The character I wished I would have learned more about was the old fortune teller, Hattie. She was such an influential character - after all, it was she who taught Lila Tasseography (the art of reading tea leaves), and as another Goodreads reviewer noted, it was with her that the real magic in Fortune's Daughter seemed to lie. I found myself hoping and praying that she turn up later, but she never did - and somehow, this was the biggest disappointment of all. Maybe this was the point: Hattie would always remain a mystery, to both the readers and Lila. However, since she was the only interesting character, the point is almost lost on the reader, who meanwhile struggles to remain interested in the protagonists.

The Three Sisters, for which Three Sisters Street was named (and where Lila and Richard lived), pop up unexpectedly toward the end of the book, and get a whopping page and a half devoted to their story. I honestly don't understand the point of this, seeing as how they had no previous importance whatsoever in the plot, other than a street being named for them. They seem cool, really, they do. They just have no real place in this particular story. Maybe if the plot was changed to echo that of The Probable Future or Practical Magic, in which the most important characters of all are the ones who came before to leave a soft whisper of their legacy. In Fortune's Daughter, which centers mostly around the young ones, the babies, any generation that goes beyond that of "mother" simply has no reason to be included.

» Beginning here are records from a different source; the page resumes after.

Q: What does r2SCAN + T-matrix and Boltzmann transport give for the point defect H_P in zinc-blende boron phosphide (neutral, H relaxed off-center) (remark: this method missed its lab check)?
A: The lattice heat conductivity for 1 × 10¹⁷ defects per cubic centimetre at room temperature is 470 W/(m K), the lattice thermal conductivity at room temperature for a defect concentration of 1 × 10¹⁸ cm⁻³ is 451 W/(m K), the phonon thermal conductivity at room temperature and a defect density of 1 × 10¹⁹ cm⁻³ is 344 W/(m K), the lattice thermal conductivity (LTC) with 1 × 10^20 defects/cm^3 at room temperature is 153 W/(m K) and the lattice thermal conductivity (LTC) with 1 × 10^21 defects/cm^3 at room temperature is 49.7 W/(m K).

Q: What does PBEsol (partly with r2SCAN force constants) + T-matrix and Boltzmann transport give for the point defect Sn_In in indium(III) nitride (charge state +1, free-carrier scattering neglected, defect concentration 1 × 10²⁰ cm⁻³) (remark: the same calculation in r2SCAN missed its lab check on dopants that give free carriers; the defect's scattering is probably a little low; the host's gap nearly or wholly closes in this functional)?
A: The lattice thermal conductivity perpendicular to the c axis at room temperature is 91.8 W/(m K) and the κ_L ∥ c at room temperature is 98.6 W/(m K).

Q: What does PBEsol (partly with r2SCAN force constants) + T-matrix and Boltzmann transport give for the point defect As_Zn in indium gallium zinc oxide (space group R3m, no. 160) (orientationally averaged, ordered configuration, 1×10²⁰ cm⁻³ defects in the +1 charge state, without scattering by free carriers) (remark: the same calculation in r2SCAN missed its lab check on dopants that give free carriers; the defect's scattering is probably a little low; the real, disordered material conducts heat much less well; rough, as it relaxed to another structure than r2SCAN's; that move may be an artifact of one k-point)?
A: The lattice thermal conductivity at room temperature with defect scattering from force-constant changes only is 14.2 W/(m K).

Q: What does r2SCAN + T-matrix and Boltzmann transport give for Si on P's site in zinc-blende AlP (space group F-43m) (charge -1, no free-carrier scattering) (remark: this method missed its lab check on dopants that give free carriers; the defect's scattering is probably a little low; the change in the bonds probably reaches beyond the atoms calculated)?
A: The lattice heat conductivity for 1 × 10¹⁷ defects per cubic centimetre at room temperature is 106 W/(m K), the lattice thermal conductivity at room temperature for a defect concentration of 1 × 10¹⁸ cm⁻³ is 106 W/(m K), the phonon thermal conductivity at room temperature and a defect density of 1 × 10¹⁹ cm⁻³ is 104 W/(m K), the lattice thermal conductivity (LTC) with 1 × 10^20 defects/cm^3 at room temperature is 90.5 W/(m K) and the lattice thermal conductivity (LTC) with 1 × 10^21 defects/cm^3 at room temperature is 56.3 W/(m K).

One last observation/complaint. Hoffman has a knack for describing the weather in her stories. She manages to intertwine the little things, like the weather and landscape, with the emotions of her characters. It acts as an amplifier and makes it all so REAL. Hoffman realizes that the weather really does have an effect on human emotions; that it tells the truth of the feelings we have yet to acknowledge ourselves. She uses this to her advantage, and wields it elegantly.

Except when she's so blatantly WRONG. I am a California native, born and raised. I can honestly say that there is no such thing as "earthquake weather", and anyone who says otherwise hasn't spent much time in California - Hoffman, this means you. There is no real way to predict earthquakes; the only reliable way to tell that something's wrong is to watch the animals. Note that I said "something", not "earthquake". Has Hoffman ever even been to California?

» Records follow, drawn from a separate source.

Computed values

hydrogenated amorphous silicon carbide (SiC:H) with 42% H (modelled as Si40C44H60), reaction Si-H + H2 → Si-H + H2 of one molecule with one Si-H bond, at one 1.48 Å bond picked as typical, with the attacked Si bonded to H at 1.48, C at 1.85, C at 1.87 and C at 1.89 Å, and the leaving H to 1 Si; r²SCAN+rVV10 (remark: this method missed its lab check on reaction energies; the glass is a bond-switching model; an exchange, so it measures only a rearrangement of the glass); reaction energy (relative to the gas-phase molecule and pristine glass, by-product in the gas phase, negative if exothermic): 0.00 eV
Ta substituting for one W atom in the first layer of the W(100) surface; BEEF-vdW on rescaled rev-vdW-DF2 geometries (remark: the same calculation in rev-vdW-DF2 missed its lab check on pure metals; a whole plane shifted sideways, so it may depend on the slab's size); formation energy of substitutional Ta on the W site (referenced to the elemental solids): -0.65 eV; seg. energy (ref. like site at depth 4.6 Å, negative favors this site): -0.39 eV
a free-standing (110) film of 10 cation layers cut from polar orthorhombic (Pca21) ZrO2, polar axis c, bare; r²SCAN+rVV10 (remark: not checked against measurements); ⟨dM–O⟩ for surface μ_2-O: 2.01 Å; ⟨q_Bader⟩ of surface O_2c: -1.26 e; ⟨dM–O⟩ for surface μ_3-O: 2.12 Å; ⟨q_Bader⟩ of surface O_3c: -1.32 e
the 180° domain wall on (31-40) in wurtzite ZnO, an IDB* with a kink every 3½ cells, whose step moves those kinks, at -4% biaxial strain across the polar axis; r²SCAN+rVV10; mean bond length dav of Zn away from the domain wall: 1.943 Å; ⟨d(Zn)⟩ at the DW: 1.937 Å; average Zn bond length at the saddle point of domain-wall motion: 1.934 Å
Ir2P (Fm-3m); r²SCAN+rVV10//rev-vdW-DF2 (remark: not checked against measurements); enthalpy of formation at 298 K from solid Ir and black phosphorus (harmonic approximation): -0.459 eV per atom
amorphous In-Ga-Zn oxide (In:Ga:Zn = 4:2:3), Zn atom (bonded to 3 O and 1 H; to 4 O without the defect; 2.13 Å from the defect) at an O vacancy holding one H (charge -1; as H on metal; the missing O was bonded to 1 In, 1 Ga and 1 Zn; nearest metals Zn at 1.8 Å, In at 1.8 Å, In at 2.8 Å, In at 2.9 Å and Ga at 3.1 Å); r2SCAN (remark: not checked against measurements; a learned potential made the glass; metals trap two of the electrons, and in HSE06 such forms are almost never as stable as charge +1; without the cell's charged background, about 0.2 eV higher per unit of positive charge; with the core hole its sign may differ); initial-state Zn 1s binding energy relative to the average for zinc in the defect-free film: 0.48 eV; defect-induced initial-state shift in the Zn 1s binding energy of the same atom: 0.52 eV
H₂Se/H/Si₀.₅Ge₀.₅(100)-(2×1) with 1 ML H, i.e. one H per surface dimer atom, coverage 0.82 × 10¹⁴ cm⁻², molecular state; ωB97M-V//r²SCAN+rVV10 (remark: not checked against measurements; one random arrangement of the alloy); Ead (negative values indicate attraction to the surface): -0.29 eV
surface reaction Al(CH₃CH(CH₂)CH₃)2I(ads) → Al(CH₃CH(CH₂)CH₃)I(ads) + CH₃CH(CH₂)CH₃(ads) on γ-TiAl(110) with Al termination; RPBE//rev-vdW-DF2 (remark: this method puts whole depositions too far uphill); ΔE of reaction with adsorbates at infinite separation: -0.46 eV
pair of neutral P and Cs atoms in vacuum, lowest state identified, atoms colliding head-on, vs. initial relative kinetic energy; scalar-relativistic LDA (remark: not checked against measurements); distance of closest approach r0 at E = 1 eV: 2.033 Å; distance of closest approach r0 at E = 3 eV: 1.891 Å; distance of closest approach r0 at E = 10 eV: 1.668 Å; distance of closest approach r0 at E = 30 eV: 1.425 Å; distance of closest approach r0 at E = 100 eV: 1.123 Å; distance of closest approach r0 at E = 300 eV: 0.829 Å
ruthenium (P6₃/mmc), Al impurity on the (0001) surface, substitutional Al on an edge Ru site of the close-packed B-type step ({111}-like microfacet), one solute atom per 8.1 Å of step, unreconstructed stepped (01-19) surface, alternating A- and B-type steps, average terrace width 10.5 Å; PBEsol (remark: converged only to about 0.04 eV); WF shift vs. the pristine surface: -0.06 eV
monoclinic hafnia (P2₁/c), missing oxygen atom complexed with a missing oxygen atom, charge -3, spin 1/2, on the O site with 4 Hf at a mean 2.20 Å and the O site with 4 Hf at a mean 2.20 Å, about Ci symmetry, nucleus: O with 3 Hf at 2.03 to 2.12 Å, 5.14 Å from the atom with the most spin, mean of 2 alike; DD-PBE0 on HSE06 geometries; Fermi contact hyperfine coupling a_iso of ¹⁷O: -2.69 MHz; anisotropic ¹⁷O hyperfine coupling constant b (A∥ = a + 2b): -0.61 MHz; ¹⁷O nuclear quadrupole coupling e²Qq/h: -0.95 MHz; Voronoi spin population of the atom: 0.005 electrons
niobium arsenide (I4₁md), freestanding 1.18 nm thick membrane with (001) surface orientation, made, asymmetric slab of 8 atomic layers, ordered N adlayer (8.3 atoms/nm²) on the Nb-terminated top surface; RPBE on rescaled r²SCAN geometries (remark: not checked against measurements); nitrogen adsorption energy ΔE_ads per adatom (referenced to ½ N₂, negative if favorable, without zero-point correction): -0.43 eV
vapor-phase SeH(CF₃) splitting into neutral SeH and CF₃ fragments; B2GP-PLYP-D3(BJ)//ωB97X-D3(BJ) (remark: not checked against measurements); D_0: 2.62 eV
the reaction Sc(CH3NC(CH3)NCH2)* → Sc* + CH3NC(CH3)NCH2* on Al/Sc-terminated Al3Sc(111) precovered with 12.1 N per nm², 1.16 nm² cell; rev-vdW-DF2 (remark: this method missed its lab check on clean surfaces' barriers; the surface itself rearranges; the layer rearranges into a higher form than its reference, and a lower one may exist; the layer has a lower arrangement that the search missed; counts from the reactant's rearranged layer; the top may be too high, as its layer is in a higher form than the reactant's; may include a further rebuilding of the surface; only an estimate, as no saddle converged); reverse barrier referenced to the products adsorbed separately: 1.89 eV
pristine (0001) facet of α-phase Al₂O₃, Cl atom (bonded to Si, and to Al of the surface; one of 2 alike) of intact adsorbed SiH2Cl2, coverage = 0.73/nm2; PBEsol ΔSCF on r²SCAN+rVV10 geometries (remark: its lab check passed, but had no case like this; at best metastable, as a reacted form is lower); BE(Cl 2p3/2) relative to E_vac of the surface prior to adsorption (single-line experimental calibration): 206.53 eV
gas-phase dissociative ionization e⁻ + HfCp(OH) → HfCp⁺ + OH + 2 e⁻; ωB97M-V//ωB97X-D3(BJ) (remark: not checked against measurements; spin-contaminated; a ground state's spin is unsure); Eth (thermochemical, 0 K): 11.72 eV
ordered Ge₀.₂₅Si₀.₇₅ (P-4m2), iron substituting for silicon, ordered alloy, Wyckoff 2g, site coordination 2 Si + 2 Ge, d_avg = 2.38 Å; DD-RSH-CAM (remark: less sure for a partly filled d or f shell; this method missed its lab check); E(0/1−) - E_VBM: 0.30 eV; E_CBM - E(0/1−): 0.59 eV
individual Cr atom on a free-standing 1H-MoTe₂ monolayer in which O occupies one Te site of the upper Te plane, at the energy maximum along the penetration reaction coordinate; r²SCAN+rVV10; energy cost of deforming the sheet: 2.90 eV
the gas-phase dissociative electron attachment e⁻ + SeH(SH) → SeH + SH⁻; B2GP-PLYP-D3(BJ)//ωB97X-D3(BJ) (remark: not checked against measurements); Eth (thermochemical, 0 K): 0.09 eV
amorphous In-Ga-Zn-O (In:Ga:Zn = 1:3:6), O atom (neighbours Zn at 1.87 Å (which has 4 O), In at 2.05 Å (5 O), In at 2.07 Å (6 O); 2.4 Å from the defect) at interstitial H (charge -1; as H on metal; nearest metals Ga at 1.6 Å, Zn at 2.1 Å, In at 2.7 Å, Zn at 3.2 Å and Ga at 3.3 Å); LAK ΔSCF on r²SCAN geometries (remark: not checked against measurements; a learned potential made the glass; usually not the lowest form at this charge; includes a lasting rearrangement of the glass; without the cell's charged background, about 0.2 eV higher per unit of positive charge); oxygen 1s core-level binding energy minus its mean value in the film without defects: -0.84 eV
gaseous PbH3⁻, singlet, anion of: lead trihydride; ωB97X-D3(BJ); r(Pb-H) (center to ligand): 1.870 Å; ∠H–Pb–H: 92 °
PdTiGe (Pnma), at the r2SCAN equilibrium geometry, lattice constants ordered b < a < c; LAK (remark: its Fermi surface is small, so slight doping could change this greatly); Fermi velocity averaged over the Fermi surface: 2.27 ×10⁵ m/s
amorphous In-Ga-Zn-O (In:Ga:Zn = 2:1:1), In atom (neighbours O at 2.02, 2.07, 2.10 and 2.56 Å; nearest metal Zn at 2.97 Å; 1.99 Å from the defect) with the most spin in its sphere at an O vacancy (charge +1; the missing O was bonded to 3 In and 1 Zn; nearest metals Zn at 1.9 Å, In at 2.0 Å, In at 2.4 Å, In at 2.7 Å and Zn at 3.5 Å); LAK on r²SCAN geometries (remark: a learned potential made the glass; this form is never the stable one in HSE06); local s spin magnetization inside the PAW sphere: 0.073 electrons; np↑ − np↓ within the atomic PAW sphere: 0.085 electrons; d-orbital spin population in the atom's PAW sphere: 0.004 electrons
the gas-phase reaction RhCl(PF3)2 → Rh(PF3)2 + Cl; a collision-limit estimate on ωB97M-V//PBE0-D3(BJ) (remark: not checked against measurements); upper-bound log10 k(p→∞) at 200 °C, with k in s⁻¹: -21.9; upper-bound log10 k(p→∞) at 300 °C, with k in s⁻¹: -15.0; upper-bound log10 k(p→∞) at 400 °C, with k in s⁻¹: -10.2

She puts so much emphasis on this earthquake thing in the beginning of the story. You just KNOW it's going to come in to play again later, and in a big way. Chapters upon chapters go by, and you start to think, "Well, it's Hoffman. I'm sure she'll tie it in somehow with her characters' lives, and it will be splendid." But nothing happens until somewhere near the end of the book, and it is neither monumental or significant. It reads as if Hoffman was plodding along, when suddenly it occurred to her, "Oh yeah! I made a big fuss at the beginning about an earthquake. I should throw one in there. Maybe no one will notice that I forgot about it." Oh, I noticed. I especially noticed how she failed to tie it in with her character's emotions.

To summarize: this book was a disappointment. If you're undeterred in your motivation to read it, go for it. Just don't expect it to live up to the standards of Practical Magic.

The Rating:
2 stars.

I didn't hate it enough to give it one star, nor did I care enough to bother with half-stars. Fortune's Daughter gets a solid 2 stars because it IS Alice Hoffman, after all - it's hard to hate her writing.


  1. I've never read any Alice Hoffman but I'm thinking that this won't be the book I'll start with. I've heard similar things about her writing so I'm going to have to at least give her a chance.

  2. Hey Snickers -
    Thanks for the great review. BTW, what is tasseography? I tried looking it up and Websters told me I was wacked and to go away. :)

  3. This totally sums up how I felt about this book too. Disappointed I didn't like it more but I kind of kept going to see if it would redeem itself. In the end, I didn't find anything I connected to which was kind of how I felt in reading The River King.